We thank the reviewers for valuable comments. We will revise accordingly in the final version. $
Reviewer_2:

In the final version, we will specify that $f$ is known in the abstract and present the assumptions on $f$ in the introduction. Also, we will add more real-data results to the numerical study. 

(1) Assumption 2:

Yes, Assumption 2 can be weakened to the “high probability” version. Correspondingly, we can prove the strengthened version of Theorem 1 by attaching an additional conditioning argument. 

The parameter $D$ in Assumption 2 depends on the max-norm of the population covariance matrix $\Sigma = E XX^T$, which relies on the choice of the random measurement vectors. Concentration inequality shows that $\hat\Sigma $ converges to $\Sigma$ in max-norm, which suggests that we can set $D = 2 \| \Sigma \|_{\infty}$.

We will add these two remarks with more details in the final version. 

(2) Constant $B$:

As shown in (D.1) in the proof of Theorem 1, conditioning on the design matrix, each element of $\nabla L(\beta^*)$ is an average of independent sub-Gaussian random variables whose$psi_1$-norm bounded by $b * \sqrt{D/n}$, where $b$ is the upper bound of $f'$. By taking a union bound and applying the tail probability bound for sub-Gaussian random variables, we obtain the bound on the max-norm of $\nabla L(\beta^*)$. Thus we can bound $B$ by $b \sigma \sqrt{D}$. We will make this dependency clearer in the final version.

(3) Dependency on $a$:

The upper bound of the estimation error is proportional to $a^{-2}$. As shown in the appendix, the minimax lower bound is proportional to $b^{-2}$, where $b$ is the upper bound of the derivative of $f$. If $a$ and $b$ are of the same order, our upper bound is optimal. 

(4) Constant in tuning parameter:

Our theory works if $\lambda = C \sigma \sqrt{s \log d/n}$, which is used to upper bound the noise. Here $C$ is a sufficiently large constant. In theoretical analysis, $C$ comes from an upper bound that is potentially loose in terms of constants. The order of $\lambda$ is usually more important compared with the constant. 

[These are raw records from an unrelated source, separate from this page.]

At the r²SCAN level, orthorhombic Y2CoPdAl4 (space group Amm2) shows a bulk elastic modulus of 95 GPa.
At the r²SCAN level, triclinic Pd4Ge (space group P-1) shows a bulk elastic modulus of 164 GPa.
According to r²SCAN, Ti2FeAs (space group P21/m) has a bulk elastic modulus of 130 GPa.
According to r²SCAN, HfPtSi2 (space group Cmcm) has a bulk elastic modulus of 174 GPa.
According to r²SCAN, orthorhombic Mg2Pd3Pt (space group Cmmm) has a bulk elastic modulus of 139 GPa.
According to r²SCAN, tetragonal V5Ga2Si (space group I4/mcm) has a bulk elastic modulus of 145 GPa.
At the r²SCAN level, monoclinic Bi2In3O8 (space group C2/m) shows a bulk elastic modulus of 123 GPa.
According to r2SCAN+rVV10, SnBS3 (space group P21/c) has a bulk elastic modulus of 23 GPa.
According to r2SCAN+rVV10, rock-salt terbium bismuthide has a bulk elastic modulus of 62 GPa.
According to r²SCAN, monoclinic CaIrGaSn (space group C2/m) has a bulk elastic modulus of 76 GPa.
According to r²SCAN, AgTi2S4 (space group Fd-3m) has a bulk elastic modulus of 87 GPa.
According to r²SCAN, triclinic CoMn2RuN4 (space group P1) has a bulk elastic modulus of 119 GPa.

DFT results

[r²SCAN] GaAl7N8 [Cm], Ru on Ga's site, an ordered alloy: Bader charge on Ru for defect charge state q = +3 = 1.63 e, Bader charge on Ru for defect charge state q = +2 = 1.45 e, Bader charge on Ru for defect charge state q = +1 = 1.24 e, Bader charge on Ru for defect charge state q = 0 = 1.02 e, Bader charge on Ru for defect charge state q = -2 = 0.33 e
[r²SCAN] tausonite (SrTiO3), Ru dopant on a Ti site (Ru(Ti)): Bader charge on Ru for defect charge state q = +4 = 2.44 e, Bader charge on Ru for defect charge state q = +3 = 2.36 e, Bader charge on Ru for defect charge state q = +2 = 2.27 e, Bader charge on Ru for defect charge state q = +1 = 2.14 e, Bader charge on Ru for defect charge state q = 0 = 1.90 e, Bader charge on Ru for defect charge state q = -1 = 1.66 e
[r²SCAN] zircon-type HfSiO4, Ru dopant on a Hf site (Ru(Hf)) (remark: this charge state isn't settled): Bader charge on Ru for defect charge state q = 0 = 2.06 e, Bader charge on Ru for defect charge state q = -2 = 1.22 e
[r²SCAN] bixbyite In2O3, Ru dopant on an In site (Ru(In)), on the 8a site with 6 O neighbours at a mean 2.18 Å: Bader charge on Ru for defect charge state q = +2 = 2.16 e, Bader charge on Ru for defect charge state q = +1 = 1.90 e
RPBE on r2SCAN geometries gives one impact of a neutral 50 eV Ar atom on Cl-terminated Si(100)-(2×1) (one Cl per dimer atom) (incident at 75° from the normal, on a line that passes 1.52 Å from Cl 1.9 Å above the top and 0.90 Å from Cl 1.9 Å above the top, slab at 0 K, at the moment of the greatest force on the projectile) (remark: not checked against measurements; one trajectory, not a mean) a potential energy (relative to the slab at rest and the projectile far away) of 6.19 eV.

PBEsol on r2SCAN geometries gives one impact of a neutral 14.3 eV Xe atom on clean (111) surface of platinum (at peak projectile force in an impact at 45° to the surface normal on a slab at 0 K, incoming line at perpendicular distances of 1.69 and 0.41 Å from two uppermost Pt atoms) (remark: not checked against measurements; one trajectory, not a mean) a potential energy (relative to the slab at rest and the projectile far away) of 3.21 eV.

r2SCAN gives one impact of a neutral 8 eV He atom on clean (100) surface of tungsten (incident along the normal, on a line that passes 0.53 Å from W at the top and 1.73 Å from W 1.5 Å below the top, slab at 0 K, at the moment of the greatest force on the projectile) (remark: not checked against measurements; one trajectory, not a mean) a potential energy (relative to the slab at rest and the projectile far away) of 6.89 eV.

PBEsol on r2SCAN geometries predicts that one impact of a neutral 5 eV Cl atom on fluorinated monoclinic HfO2(-111), with 18.3 F per nm² (incident along the normal, on a line that passes 1.14 Å from F 1.0 Å above the top and 1.30 Å from Hf 0.5 Å below the top, slab at 0 K, at the moment of the greatest force on the projectile) (remark: not checked against measurements; one trajectory, not a mean) has a potential energy (relative to the slab at rest and the projectile far away) of 1.13 eV.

Note that in practice $\sigma$ is unknown. So we always have to resort to tuning methods such as cross validation to determine the constant in $\lambda$.

Reviewer_6:

c. In fact, our analysis does not treat $f$ as approximately linear. All we need is a lower bound on $f’$ that prevents $f$ from being entirely flat (which makes estimation impossible). Aside from this condition, $f$ can be arbitrary and very different from a linear function. The dependency on $a$ is $a^{-2}$, and is essentially tight according to the lower bound in the appendix. 

d. We are motivated to understand the empirical success of the common practice of straightforwardly performing Lasso in the presence of nonlinearity (which leads to a nonconvex problem) in statistics and signal processing. Part of our motivation is to understand the feedforward neural network from the scratch. Following the suggestions of the reviewer, we will add more details on the motivation and real-data examples in the final version.

Reviewer_7:

a. Yes it looks very similar to GLM but has some difference: The noise is additive in (1.1), while in GLM the randomness comes from exponential family distributions. They have different applications and thus are not directly comparable.  

b. We will add some background on Dantzig selector in the final version.

c. It is possible to slightly relax the sparse eigenvalue conditions. However, it is unlikely that we can handle ill-conditioned design matrices. Note that this setting is difficult even for the linear regression model, and there are converse theorems (e.g., http://www.eecs.berkeley.edu/~wainwrig/Papers/RasWaiYu11.pdf among others) suggesting that parameter recovery becomes impossible for ill-conditioned design matrices.

d. We will add real-data examples in the final version.